You use your perceptions to help you focus on the breath throughout the day. Or when things get more refined, focus on space throughout the day: space all around you, in between the atoms of your body. You can make that your perception. And on up through the levels of concentration.

Thought constructs: You have feelings and perceptions, you have directed thought and evaluation. You direct your thoughts to the breath and evaluate the breath.

Then there’s the consciousness of all these things.

So you’re taking those raw materials that you use to make into a self and now you turn them into the path. That’s how you give yourself to the Dhamma. You disassemble your own sense of who you are and you reassemble it as a path. It’s a different sort of thing. Instead of being an end in and of themselves, these aggregates become means to an end.

So always keep that in mind. You’re here to give yourself to the practice, to turn yourself into the practice, turning yourself into the path. It’s not that you’re walking on the path, you take your raw materials that you could have made into your sense of who you are and you turn them into the path. You become the path. It’s an act of giving that erases the barrier between you and the Dhamma.

This is why generosity is emphasized over and over again. The Buddha once said that a person who isn’t generous can’t attain right concentration, can’t attain the noble attainments. If you’re stingy, you can’t go there because you keep hoarding. You keep putting up barriers around your sense of self. You try to hold on to things instead of converting them into the path.

So when you find yourself resisting a particular part of the practice—say, sitting for long periods of time, or doing extra work, anything that requires that you give of your energy, give of your body, your feelings, your perceptions, your thought constructs, your consciousness—look at that resistance as something you’ve got to overcome. And when you overcome, you gain.

That’s the basic dynamic of the practice. When you give of yourself to the Dhamma, the Dhamma becomes your own. You make the Dhamma your own. Where there’s no generosity, there’s no practice. Without giving, there is no attainment.

So recognize the things that go into your sense of who you are—these selves that you keep creating again and again and again, that like to treat themselves as ends in and of themselves—and learn how to break down the barrier around them by giving.

This is one of the special features of the Buddha’s teaching. The states of concentration that he had learned from his earlier teachers are actually part of the path. The problem was that his teachers treated them as ends in and of themselves. They got to the road and then just lay down to sleep on the road. Of course they got run over.
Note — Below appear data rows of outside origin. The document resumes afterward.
# Machine-learning estimates for materials that may not exist (not simulated directly)

cubic RbH(100)/rhombohedral NaErS2(10-14) by ML-r2SCAN+rVV10 with HSE06 band edges (remark: 4f levels left out) => conduction band offset (film relative to the substrate) 0.12 eV
trigonal CaI2(0001)/rhombohedral Bi2Te2Se(0001) by ML-r2SCAN+rVV10 with HSE06 band edges => conduction band offset (film relative to the substrate) 2.47 eV
cubic LiBr(100)/orthorhombic Bi2TeO6(010) by ML-r2SCAN+rVV10 with HSE06 band edges => conduction band offset (film relative to the substrate) 3.66 eV
B1 CdO(100)/tetragonal AlInP2(001) [zincblende (100)] by ML-r2SCAN+rVV10 with HSE06 band edges => conduction band offset (film relative to the substrate) -2.52 eV
Fm-3m KI(100) on Pa-3 RuTe2(100) by ML-r2SCAN+rVV10 with HSE06 band edges => conduction band offset (film relative to the substrate) 2.76 eV
matlockite-type CaHBr(001)/cubic ZnAl2O4(100) by ML-r2SCAN+rVV10 with HSE06 band edges => conduction band offset (film relative to the substrate) 0.67 eV
rhombohedral Th3N4(0001)/brownmillerite Ca2Al2O5(010) by ML-r2SCAN+rVV10 with HSE06 band edges => conduction band offset (film relative to the substrate) -0.79 eV
C2/c CaGa4O7(20-1) on Fd-3m Si(100), fit 3 by ML-r2SCAN+rVV10 with HSE06 band edges => conduction band offset (film relative to the substrate) 0.09 eV
P63mc AlN(11-20) on Im-3 CoSb3(110), fit 2 by ML-r2SCAN+rVV10 with HSE06 band edges => conduction band offset (film relative to the substrate) 2.30 eV
P21/m HfSe3(001) on Pm-3m Ca3SnO(110) by ML-r2SCAN+rVV10 with HSE06 band edges => conduction band offset (film relative to the substrate) -0.38 eV
4H-CdBr2(0001) [4H polytype]/rhombohedral AlF3(10-14) by ML-r2SCAN+rVV10 with HSE06 band edges => conduction band offset (film relative to the substrate) -1.12 eV
trigonal Te(10-10)/cubic Ca3SnO(100) by ML-r2SCAN+rVV10 with HSE06 band edges => conduction band offset (film relative to the substrate) -0.49 eV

Estimates, from a fitted model

For each compound: ML-estimated static permittivity; ML-estimated thermal expansion coefficient [10⁻⁶/K]; ML-estimated melting point [K]; ML-estimated Young's modulus [gigapascals]; ML-estimated formation enthalpy [eV/atom]
CsCu4B3O9: 6.5 13 1326 69 -1.75
Al6Fe4Te3S10: 10.5 10 1469 59 -0.95
Ba2Tb0.95Al0.05NbCe0.018O6.04: 40.0 7.8 2570 200 -3.41
Al0.9In0.1N (space group P63mc, #186): 9.7 4.1 2386 280 -1.47
Na2SnPbO4: 16.0 16 1293 90 -1.71
Hf0.98Y0.02O1.943: 18.8 6.4 2875 270 -3.92
CaHf4Mg3O12: 22.0 8 2345 250 -3.59
NaCu2B3O7: 6.4 11 1243 80 -2.06
ZrZnO3: 22.3 8 1924 200 -2.97
Ca4LuB3O10: 10.2 7.0 1821 120 -3.29
SbBO4: 7.4 7.7 1423 150 -2.02
BaCTeO6: 8.5 12 1468 79 -1.94
MoH2S3Cl2: 6.4 27 465 19 -0.51
Na4Br3Cl: 6.2 41 998 30 -1.93
DyTiTaS6 (space group Pnma, #62): 39.4 13 1550 74 -1.54
YErO3: 15.9 8 2517 190 -3.93
Cs2Nb3P3O13: 20.5 13 1308 75 -2.64
Ba2Y0.2La0.8NbCe0.016O6.032 (space group Fm-3m, #225): 48.7 7.5 2394 140 -3.35
Li2ZnSiO4 (space group Pc, #7): 6.8 12 1645 130 -2.63
CuGa0.42Mn0.58O2: 10.8 7.6 1534 130 -1.54
ScZn0.2Ni1.8NbO6 (space group R3, #146): 17.7 9 1978 210 -2.51
SrCaF4 (space group I41md): 7.5 19 1491 90 -4.23
MnAg2CuO4 (space group P2/m): 12.7 8 1290 90 -0.97
Ba4La2Cu6O13: 18.1 16 1679 150 -2.11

* AlGa [P6/mmm], (0001) surface: ML-DFT (r2SCAN) work function 4.2 eV
* ScAsTeSe2 [R3m, no. 160], (01-18) face: ML-r²SCAN+rVV10 surface energy 0.5 J/m²
* GaAs (110)/Tb2O2Te (101) interface, lattice match 2: ML-r²SCAN+rVV10 with HSE06 band edges (remark: 4f levels left out) valence offset (film less substrate) -0.8 eV
* bismuth scandium iridium oxide BiSc17Ir6O36 [P1, no. 1]: ML-DFT (r2SCAN) estimated band gap 2.3 eV
* AgZn/ZnO (0001) interface: ML-r²SCAN with HSE06 band edges (remark: this method failed a lab check) electron barrier -0.1 eV
* CuGeBAsO6 [Cc], (010) surface: ML-DFT (r2SCAN) ionization potential 6.7 eV
* Eu4V2Sb9O20 [P3, no. 143]: ML-r²SCAN+U shear modulus 19 GPa
* crystalline Ir3Os on amorphous SiO2: ML-DFT (r2SCAN) (remark: a learned potential made the glass; this method failed a lab check) effective work function 5.1 eV
* Ti2SiC [P6_3/mmc, no. 194], (21-30) face: ML-DFT (r2SCAN) work function 3.5 eV
* calcium titanium oxide CaTiO3 [Pnma, no. 62], (012) face: ML-DFT (r2SCAN) surface energy 1.2 J/m²
* Ga4Zn2Bi9 intermetallic [P-3c1, no. 165]: ML-r²SCAN+U (remark: without LO-TO splitting) top optical phonon 173 cm⁻¹
* Ba2Ga4Si3Sn [P4mm, no. 99]: ML-DFT (r2SCAN) estimated band gap 0.0 eV
* a-Si0.55Al0.32Sc0.13O1.08N0.46: ML-DFT (r2SCAN) (remark: a learned potential made the glass) estimated gap with tail states 3.2 eV
* magnesium indium aluminum telluride Mg5InAl9Te20 [Cmm2, no. 35], (001) face, from the bulk band edges: ML-hybrid DFT (HSE06) ionization potential 6.1 eV
* Tl3InCu2SbAsS8 [Cc, no. 9]: ML-r²SCAN+rVV10 mean electron mass 0.5 electron masses
* Sc2B5Pt5 [Pmm2, no. 25]: ML-DFT (r2SCAN) estimated band gap 0.0 eV
* KSrBiO3 [C2/m]: ML-r²SCAN+rVV10 estimated band gap 2.8 eV
* palladium sulfide Pd2S [I-42d, no. 122]: ML-DFT (r2SCAN) resistivity at 300 K 65 μΩ cm
* Pt (001) on ZrO2-terminated cubic perovskite-type BaZrO3 (001): ML-r²SCAN+rVV10 with HSE06 band edges electron barrier 2.4 eV
* gallium nitride GaN [F-43m, no. 216], hydrogen interstitial, in the growth that favours it most: ML-r²SCAN with HSE06 band edges (remark: further charges may be stable) formation energy with Fermi level in mid gap 1.7 eV
* PbPt2Se6 [P2/c]: ML-DFT (r2SCAN) shear modulus 19 GPa
* TiH2 (112) on top of LaCd (100): ML-r²SCAN+rVV10 (remark: this method failed a lab check) work of separation 2.1 J/m²
* cesium rubidium fluoride Cs4RbF5 [Fdd2, no. 43]: ML-DFT (r2SCAN) mean electron mass 0.5 electron masses
* magnesium manganese telluride Mg4MnTe5 [R3m, no. 160]: ML-r²SCAN+rVV10 estimated band gap 2.5 eV
* Na3ZnCdSbO6 [Fmm2, no. 42]: ML-r²SCAN and HSE06 static permittivity 11
* Ca2OTe [Cmcm, no. 63], antimony interstitial, in the growth that favours it most: ML-r²SCAN with HSE06 band edges (remark: further charges may be stable) formation energy with Fermi level in mid gap 3.7 eV
* a-Te74Sn15Ge6Cr5: ML-r²SCAN with HSE06's shift (remark: a learned potential made the glass; this method failed a lab check) estimated Tauc gap 0.4 eV
* Ag2HgGeS4 [I-4], at 300 K: ML-DFT (r2SCAN) isotopically pure lattice thermal conductivity 0.31 W/(m K)
* Fm-3m Cs2ZrCl6(111) on Fm-3m LiF(100): ML-r²SCAN+rVV10 (remark: this method failed a lab check) work of separation 0.2 J/m²
* largely disordered Ni3Sr in contact with a-ZrO2: ML-DFT (r2SCAN) (remark: a learned potential made the glass; this method failed a lab check) effective work function 3.6 eV
* InN/In0.1875Al0.5Ga0.3125N heterojunction, pseudomorphic on Al0.25Ga0.75N(0001): ML-HSE06 + SOC (remark: this method failed a lab check) electron barrier from the first layer into the second 1.4 eV
* CsY2AsTe2 [P-3m1, no. 164], arsenic self-interstitial: ML-hybrid DFT (HSE06) (remark: further charges may be stable) transition level above valence band (+1/0) 0.4 eV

That’s an analogy for our practice. These parts of ourselves, these aggregates we tend to latch on to, saying, “This is me. This is mine”: When the “me” becomes an end in and of itself, you’re going to get run over because you’re lying down on the road. If you learn to treat these things, these aggregates, as a path and learn to give of them, you don’t get run over. You get to progress on the path. You get to the goal. The Dhamma becomes your own. Of course, the sense of you, when you get there, is going to a very different thing from the sense of you that sets out. But that’s the whole point. That gets given away, but something of infinite worth replaces it.